● Tasks
**a)** Using the text about the narrator's social life, state what the conversation with the people at a bus stop is usually about.
**b)** List every "mode" that the narrator names in the text about the narrator's social life.

[Extract — start]

I get out there most days as I either go to the gym or head up the coast if I have the bus fare. I also visit a number of libraries and museums whilst I am out and about. Nothing really seems to happen. The only people who speak to me seem to be old biddies at a bus stop and the conversation is usually about the weather.

I will approach people myself by asking them questions but this does not amount to anything either, other than the information I asked for which I may or may not already know (depends why I am asking...do I actually want the information or am I asking just to try and make chit chat...it is the only way I know how to start a conversation with someone other than to stand next to them and make a random comment about something...which doesn't seem to work either).

The last time I had friends I was at college and I only made friend with them because my grade average got around and they used to come and ask me for help with the work. They seemed to find me quirky but amusing and would occasionally ask me round to their house or to go out with them. The friendships ended when the college course did though as everyone went their separate ways. It also does not help that I can be elusive socially. I don't seem to make the effort to stay in touch with people even if I like them sometimes. I get distracted by my hobbies I think. I don't know why. I am odd. Even if I do get an invite to go out, I won't always take it. You would think with my being so lonely at times I would, but I don't especially if it is short notice or sudden. I also won't answer the phone or door if someone just drops by unexpectedly (most of the time unless I am already sat here in social mode...but not if I am in hobby mode or get the house work done mode or concentrate on my shopping mode...I don't appreciate the distraction).

I am strange.

[Extract — finish]
[The data — start]

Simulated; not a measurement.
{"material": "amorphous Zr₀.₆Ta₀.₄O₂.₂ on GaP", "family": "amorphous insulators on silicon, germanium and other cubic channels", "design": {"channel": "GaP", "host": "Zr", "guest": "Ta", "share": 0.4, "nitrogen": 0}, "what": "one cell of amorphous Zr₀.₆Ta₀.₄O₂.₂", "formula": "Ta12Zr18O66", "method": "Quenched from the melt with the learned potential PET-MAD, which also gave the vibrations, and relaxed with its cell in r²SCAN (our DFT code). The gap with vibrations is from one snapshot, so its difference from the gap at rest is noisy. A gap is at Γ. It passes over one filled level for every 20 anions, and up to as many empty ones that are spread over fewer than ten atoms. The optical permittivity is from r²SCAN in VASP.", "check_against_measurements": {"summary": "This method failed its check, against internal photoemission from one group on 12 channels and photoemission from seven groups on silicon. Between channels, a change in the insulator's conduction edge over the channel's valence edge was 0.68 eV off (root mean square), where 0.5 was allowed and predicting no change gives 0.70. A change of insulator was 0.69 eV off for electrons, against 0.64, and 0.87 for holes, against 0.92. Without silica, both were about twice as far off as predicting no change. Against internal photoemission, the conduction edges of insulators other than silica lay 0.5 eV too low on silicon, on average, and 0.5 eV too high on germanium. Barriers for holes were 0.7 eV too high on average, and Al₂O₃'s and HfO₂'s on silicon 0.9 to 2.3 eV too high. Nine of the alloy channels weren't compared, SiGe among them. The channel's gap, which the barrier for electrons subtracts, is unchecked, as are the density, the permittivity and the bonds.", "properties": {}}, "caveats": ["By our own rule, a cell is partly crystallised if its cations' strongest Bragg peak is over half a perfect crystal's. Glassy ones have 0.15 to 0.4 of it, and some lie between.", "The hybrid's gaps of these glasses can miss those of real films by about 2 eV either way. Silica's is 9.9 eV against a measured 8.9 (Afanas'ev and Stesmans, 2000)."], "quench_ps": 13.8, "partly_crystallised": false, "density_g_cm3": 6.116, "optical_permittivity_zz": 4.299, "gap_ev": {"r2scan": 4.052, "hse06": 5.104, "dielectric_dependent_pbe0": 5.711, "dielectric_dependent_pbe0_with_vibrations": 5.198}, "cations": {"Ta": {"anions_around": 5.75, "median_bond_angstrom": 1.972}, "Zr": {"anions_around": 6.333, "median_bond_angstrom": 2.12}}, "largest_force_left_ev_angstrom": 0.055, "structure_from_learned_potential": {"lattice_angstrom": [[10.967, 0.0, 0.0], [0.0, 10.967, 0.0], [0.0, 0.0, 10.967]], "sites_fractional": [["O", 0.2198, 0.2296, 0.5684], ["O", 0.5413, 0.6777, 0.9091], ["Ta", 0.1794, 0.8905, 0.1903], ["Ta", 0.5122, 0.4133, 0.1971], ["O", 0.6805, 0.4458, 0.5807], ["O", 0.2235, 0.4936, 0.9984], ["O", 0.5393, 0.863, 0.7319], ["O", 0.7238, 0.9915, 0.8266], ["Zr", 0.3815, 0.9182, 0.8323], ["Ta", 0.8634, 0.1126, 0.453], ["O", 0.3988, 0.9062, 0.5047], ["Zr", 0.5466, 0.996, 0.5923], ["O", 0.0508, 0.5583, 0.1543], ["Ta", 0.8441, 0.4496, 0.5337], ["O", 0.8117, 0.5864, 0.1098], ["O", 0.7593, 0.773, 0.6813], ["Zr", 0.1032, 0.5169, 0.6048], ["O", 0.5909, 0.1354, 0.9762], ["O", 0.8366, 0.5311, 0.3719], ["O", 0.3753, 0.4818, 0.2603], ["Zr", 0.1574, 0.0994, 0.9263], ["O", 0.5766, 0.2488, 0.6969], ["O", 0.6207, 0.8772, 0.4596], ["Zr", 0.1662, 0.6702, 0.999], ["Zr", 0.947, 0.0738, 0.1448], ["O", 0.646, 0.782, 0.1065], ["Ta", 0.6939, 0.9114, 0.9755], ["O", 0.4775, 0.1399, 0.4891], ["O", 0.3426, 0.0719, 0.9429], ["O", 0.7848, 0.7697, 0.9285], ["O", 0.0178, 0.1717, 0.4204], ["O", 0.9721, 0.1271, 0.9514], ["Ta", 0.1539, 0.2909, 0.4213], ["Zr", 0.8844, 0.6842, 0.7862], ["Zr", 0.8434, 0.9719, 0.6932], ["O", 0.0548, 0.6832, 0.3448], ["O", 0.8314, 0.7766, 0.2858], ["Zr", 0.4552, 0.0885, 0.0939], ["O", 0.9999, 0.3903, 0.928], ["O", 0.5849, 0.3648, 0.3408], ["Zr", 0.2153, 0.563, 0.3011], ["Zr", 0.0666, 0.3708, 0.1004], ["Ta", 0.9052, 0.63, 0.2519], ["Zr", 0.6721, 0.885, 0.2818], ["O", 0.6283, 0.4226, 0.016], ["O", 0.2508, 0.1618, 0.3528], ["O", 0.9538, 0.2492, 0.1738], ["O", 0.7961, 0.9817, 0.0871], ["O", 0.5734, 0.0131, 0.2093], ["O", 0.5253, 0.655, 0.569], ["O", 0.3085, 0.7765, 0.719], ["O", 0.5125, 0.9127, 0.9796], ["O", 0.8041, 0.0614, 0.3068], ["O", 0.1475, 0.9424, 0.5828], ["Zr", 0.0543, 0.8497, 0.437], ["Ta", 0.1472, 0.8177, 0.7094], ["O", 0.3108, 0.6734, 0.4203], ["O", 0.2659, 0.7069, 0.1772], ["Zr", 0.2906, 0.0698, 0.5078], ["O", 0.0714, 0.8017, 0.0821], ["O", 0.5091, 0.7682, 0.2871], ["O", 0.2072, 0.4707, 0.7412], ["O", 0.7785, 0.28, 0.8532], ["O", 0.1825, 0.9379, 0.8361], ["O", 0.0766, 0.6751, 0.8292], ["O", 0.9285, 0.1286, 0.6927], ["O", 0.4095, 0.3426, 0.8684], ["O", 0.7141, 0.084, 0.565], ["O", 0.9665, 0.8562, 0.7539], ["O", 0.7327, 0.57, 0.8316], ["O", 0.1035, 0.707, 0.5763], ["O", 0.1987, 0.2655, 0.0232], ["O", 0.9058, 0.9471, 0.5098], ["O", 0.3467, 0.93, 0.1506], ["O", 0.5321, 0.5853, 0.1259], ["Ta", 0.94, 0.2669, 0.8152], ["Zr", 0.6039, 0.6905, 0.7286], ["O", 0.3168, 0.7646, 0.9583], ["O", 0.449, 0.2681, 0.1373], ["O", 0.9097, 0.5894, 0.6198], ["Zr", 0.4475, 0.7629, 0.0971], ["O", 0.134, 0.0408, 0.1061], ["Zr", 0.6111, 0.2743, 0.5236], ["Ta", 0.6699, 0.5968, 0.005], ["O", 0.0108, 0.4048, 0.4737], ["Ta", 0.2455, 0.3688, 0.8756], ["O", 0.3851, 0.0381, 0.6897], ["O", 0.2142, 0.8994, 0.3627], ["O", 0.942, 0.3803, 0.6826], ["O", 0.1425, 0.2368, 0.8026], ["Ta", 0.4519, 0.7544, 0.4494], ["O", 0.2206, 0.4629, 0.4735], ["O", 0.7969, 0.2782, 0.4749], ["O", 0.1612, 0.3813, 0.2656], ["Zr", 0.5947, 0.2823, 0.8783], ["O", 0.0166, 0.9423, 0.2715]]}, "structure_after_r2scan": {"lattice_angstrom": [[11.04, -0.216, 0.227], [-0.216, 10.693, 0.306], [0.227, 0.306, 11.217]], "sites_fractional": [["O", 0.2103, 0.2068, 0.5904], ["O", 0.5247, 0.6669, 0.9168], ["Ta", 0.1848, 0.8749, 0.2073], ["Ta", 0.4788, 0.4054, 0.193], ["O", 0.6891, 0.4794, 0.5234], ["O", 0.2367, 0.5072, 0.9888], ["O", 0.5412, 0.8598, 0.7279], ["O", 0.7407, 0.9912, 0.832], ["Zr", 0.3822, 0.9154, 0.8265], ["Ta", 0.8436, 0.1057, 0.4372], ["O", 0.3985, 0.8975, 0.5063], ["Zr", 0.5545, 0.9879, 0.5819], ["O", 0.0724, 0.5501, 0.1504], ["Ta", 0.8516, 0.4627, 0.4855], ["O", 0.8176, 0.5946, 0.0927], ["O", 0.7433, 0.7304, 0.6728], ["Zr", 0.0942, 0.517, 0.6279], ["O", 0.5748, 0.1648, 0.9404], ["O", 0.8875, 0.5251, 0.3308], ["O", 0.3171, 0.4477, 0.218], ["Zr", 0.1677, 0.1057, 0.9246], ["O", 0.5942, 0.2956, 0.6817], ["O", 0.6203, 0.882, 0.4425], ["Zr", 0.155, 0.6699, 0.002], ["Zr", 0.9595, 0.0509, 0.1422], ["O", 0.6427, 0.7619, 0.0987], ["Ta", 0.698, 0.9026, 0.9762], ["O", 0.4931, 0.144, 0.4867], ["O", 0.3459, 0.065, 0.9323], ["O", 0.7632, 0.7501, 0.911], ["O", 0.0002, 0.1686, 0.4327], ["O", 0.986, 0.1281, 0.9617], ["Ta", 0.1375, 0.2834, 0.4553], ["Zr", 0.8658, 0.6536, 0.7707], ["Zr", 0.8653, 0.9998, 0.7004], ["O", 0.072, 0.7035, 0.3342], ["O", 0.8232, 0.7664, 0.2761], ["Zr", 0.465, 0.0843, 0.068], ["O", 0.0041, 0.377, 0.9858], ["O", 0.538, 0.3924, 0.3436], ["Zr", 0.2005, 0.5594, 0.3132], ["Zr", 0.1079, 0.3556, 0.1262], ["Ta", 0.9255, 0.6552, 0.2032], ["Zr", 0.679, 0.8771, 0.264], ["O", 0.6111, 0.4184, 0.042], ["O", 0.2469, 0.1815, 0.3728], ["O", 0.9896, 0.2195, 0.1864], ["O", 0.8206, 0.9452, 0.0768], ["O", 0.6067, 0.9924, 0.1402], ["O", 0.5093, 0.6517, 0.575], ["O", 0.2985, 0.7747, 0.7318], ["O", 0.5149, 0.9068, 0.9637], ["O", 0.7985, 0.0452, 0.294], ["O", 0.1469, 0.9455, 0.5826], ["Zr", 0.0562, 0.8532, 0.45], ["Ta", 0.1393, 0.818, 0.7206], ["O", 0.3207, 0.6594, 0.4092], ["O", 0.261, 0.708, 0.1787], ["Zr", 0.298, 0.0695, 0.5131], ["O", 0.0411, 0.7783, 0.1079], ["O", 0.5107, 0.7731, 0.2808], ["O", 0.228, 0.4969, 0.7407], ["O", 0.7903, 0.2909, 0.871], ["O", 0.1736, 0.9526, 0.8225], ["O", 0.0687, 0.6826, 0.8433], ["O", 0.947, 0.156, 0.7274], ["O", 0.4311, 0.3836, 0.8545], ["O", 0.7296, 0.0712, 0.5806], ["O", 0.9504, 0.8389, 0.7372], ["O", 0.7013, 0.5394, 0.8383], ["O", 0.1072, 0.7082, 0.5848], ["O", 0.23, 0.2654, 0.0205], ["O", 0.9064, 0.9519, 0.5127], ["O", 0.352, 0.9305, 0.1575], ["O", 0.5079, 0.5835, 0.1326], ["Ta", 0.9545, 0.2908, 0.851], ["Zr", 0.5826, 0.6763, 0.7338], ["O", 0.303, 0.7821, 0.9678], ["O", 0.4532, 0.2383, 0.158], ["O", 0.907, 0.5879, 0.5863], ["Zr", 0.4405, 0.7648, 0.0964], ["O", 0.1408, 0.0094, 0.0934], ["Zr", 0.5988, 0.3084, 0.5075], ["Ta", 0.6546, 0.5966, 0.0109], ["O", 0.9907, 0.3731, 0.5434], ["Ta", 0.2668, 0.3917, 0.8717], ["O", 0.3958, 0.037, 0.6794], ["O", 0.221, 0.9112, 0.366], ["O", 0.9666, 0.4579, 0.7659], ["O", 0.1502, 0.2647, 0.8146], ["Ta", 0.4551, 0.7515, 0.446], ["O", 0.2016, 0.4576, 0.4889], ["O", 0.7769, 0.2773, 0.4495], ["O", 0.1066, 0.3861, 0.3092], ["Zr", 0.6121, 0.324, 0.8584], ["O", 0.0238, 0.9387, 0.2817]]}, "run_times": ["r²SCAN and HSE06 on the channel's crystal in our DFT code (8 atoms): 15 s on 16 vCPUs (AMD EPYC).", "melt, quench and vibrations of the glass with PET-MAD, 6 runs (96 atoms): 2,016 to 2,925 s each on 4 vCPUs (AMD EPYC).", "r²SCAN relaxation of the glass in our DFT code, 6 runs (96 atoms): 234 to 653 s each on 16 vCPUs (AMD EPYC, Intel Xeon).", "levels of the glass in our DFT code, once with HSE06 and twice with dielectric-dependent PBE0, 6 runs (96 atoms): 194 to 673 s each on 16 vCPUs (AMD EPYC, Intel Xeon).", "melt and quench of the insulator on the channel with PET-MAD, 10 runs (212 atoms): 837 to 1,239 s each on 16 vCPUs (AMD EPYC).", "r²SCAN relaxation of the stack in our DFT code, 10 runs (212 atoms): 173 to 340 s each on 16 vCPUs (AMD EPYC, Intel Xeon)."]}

[The data — finish]

● Solved problems
**a)** The weather.

**b)**
- social mode
- hobby mode
- get the house work done mode
- concentrate on my shopping mode